* **ASSIGNMENT**:
Using the article on marketing planning for a roofing company, explain in one sentence why business owners go out of business, giving the reason it lists first.

Did you know that every week, somewhere in the US, many good, hardworking business owners reach the point of no return and end up going out of business?
Recently the US Small Business Administration offered some updated statistics of how hard it is to achieve the ‘real’ American dream. You know, the dream of owning your own business and being successful enough to have a better financial life?
The old stats suggested that 50 percent of businesses fail in the first year and 95 percent fail within five years. More recent numbers suggest that seven out of ten new businesses survive at least two years and 51 percent survive at least five years. The rest? They’re gone.
Will your business be one of those that make it? Or will you be one of those who fail to achieve their dream?
It’s absolutely essential that your roofing company has a plan for success.
Your Marketing Planning Process Will Help Determine Your Results
This article, like others I’ve written on marketing strategy are intended to help you understand the biggest reasons why business owners close their doors and offer some ideas to help you avoid becoming a business failure.
The first reason business owners go out of business is that they lack a clear, executable marketing plan.

* **DATASET EXCERPT**:
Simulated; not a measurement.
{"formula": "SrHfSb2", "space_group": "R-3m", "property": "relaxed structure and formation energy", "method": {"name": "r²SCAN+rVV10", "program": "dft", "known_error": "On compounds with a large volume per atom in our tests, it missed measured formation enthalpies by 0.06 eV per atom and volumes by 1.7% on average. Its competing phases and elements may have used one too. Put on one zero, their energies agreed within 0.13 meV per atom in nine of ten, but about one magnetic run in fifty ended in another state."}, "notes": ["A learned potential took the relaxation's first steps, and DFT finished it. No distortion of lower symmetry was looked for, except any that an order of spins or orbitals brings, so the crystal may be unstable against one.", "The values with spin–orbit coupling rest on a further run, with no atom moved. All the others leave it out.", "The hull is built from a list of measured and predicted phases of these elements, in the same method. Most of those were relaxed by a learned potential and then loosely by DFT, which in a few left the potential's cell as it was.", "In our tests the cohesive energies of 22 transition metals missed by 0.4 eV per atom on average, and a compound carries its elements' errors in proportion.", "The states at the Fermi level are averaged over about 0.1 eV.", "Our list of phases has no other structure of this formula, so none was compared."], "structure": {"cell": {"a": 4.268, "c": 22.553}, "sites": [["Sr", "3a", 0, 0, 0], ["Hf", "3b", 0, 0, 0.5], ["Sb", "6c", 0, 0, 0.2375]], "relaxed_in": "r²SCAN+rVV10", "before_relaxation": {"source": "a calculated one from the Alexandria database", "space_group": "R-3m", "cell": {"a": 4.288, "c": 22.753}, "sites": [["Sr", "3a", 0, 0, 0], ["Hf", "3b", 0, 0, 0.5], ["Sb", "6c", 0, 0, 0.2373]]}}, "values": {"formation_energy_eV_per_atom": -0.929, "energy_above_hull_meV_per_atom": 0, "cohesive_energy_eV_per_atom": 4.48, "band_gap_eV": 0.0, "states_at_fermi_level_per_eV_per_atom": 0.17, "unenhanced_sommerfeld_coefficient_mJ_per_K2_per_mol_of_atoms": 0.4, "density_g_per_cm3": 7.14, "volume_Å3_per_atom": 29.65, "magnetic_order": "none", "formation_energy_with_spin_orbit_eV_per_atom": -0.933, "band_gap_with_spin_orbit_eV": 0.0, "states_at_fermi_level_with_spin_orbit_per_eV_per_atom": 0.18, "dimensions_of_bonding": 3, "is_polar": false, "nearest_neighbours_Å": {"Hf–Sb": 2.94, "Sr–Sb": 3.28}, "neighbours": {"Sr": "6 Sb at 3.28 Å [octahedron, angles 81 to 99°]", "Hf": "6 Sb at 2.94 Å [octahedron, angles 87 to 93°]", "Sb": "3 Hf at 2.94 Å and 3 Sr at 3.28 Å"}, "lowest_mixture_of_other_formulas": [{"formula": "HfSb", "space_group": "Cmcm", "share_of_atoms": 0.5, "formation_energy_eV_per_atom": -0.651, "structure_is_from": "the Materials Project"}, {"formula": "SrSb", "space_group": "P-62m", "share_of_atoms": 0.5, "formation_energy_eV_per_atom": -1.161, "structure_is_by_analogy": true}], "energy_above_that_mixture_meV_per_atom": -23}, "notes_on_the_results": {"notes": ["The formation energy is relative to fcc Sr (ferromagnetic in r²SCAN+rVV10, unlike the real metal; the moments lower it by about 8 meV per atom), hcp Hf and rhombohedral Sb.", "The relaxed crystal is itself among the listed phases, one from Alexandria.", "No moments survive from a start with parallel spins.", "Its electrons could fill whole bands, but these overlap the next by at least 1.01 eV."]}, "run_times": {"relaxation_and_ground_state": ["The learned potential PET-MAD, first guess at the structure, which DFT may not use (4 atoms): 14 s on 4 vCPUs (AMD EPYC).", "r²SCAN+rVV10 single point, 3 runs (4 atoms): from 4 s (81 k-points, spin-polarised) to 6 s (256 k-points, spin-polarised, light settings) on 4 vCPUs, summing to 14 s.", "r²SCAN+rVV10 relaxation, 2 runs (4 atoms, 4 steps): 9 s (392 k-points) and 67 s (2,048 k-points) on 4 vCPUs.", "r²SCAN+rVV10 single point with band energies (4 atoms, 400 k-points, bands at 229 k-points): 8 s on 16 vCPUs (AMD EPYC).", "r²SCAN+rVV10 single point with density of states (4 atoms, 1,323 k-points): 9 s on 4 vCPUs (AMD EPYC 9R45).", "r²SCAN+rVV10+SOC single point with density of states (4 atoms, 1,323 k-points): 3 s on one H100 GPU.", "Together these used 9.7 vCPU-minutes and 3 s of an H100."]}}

* **RESPONSE TO THIS TASK**:
Business owners go out of business, according to the first reason listed, because they lack a clear, executable marketing plan.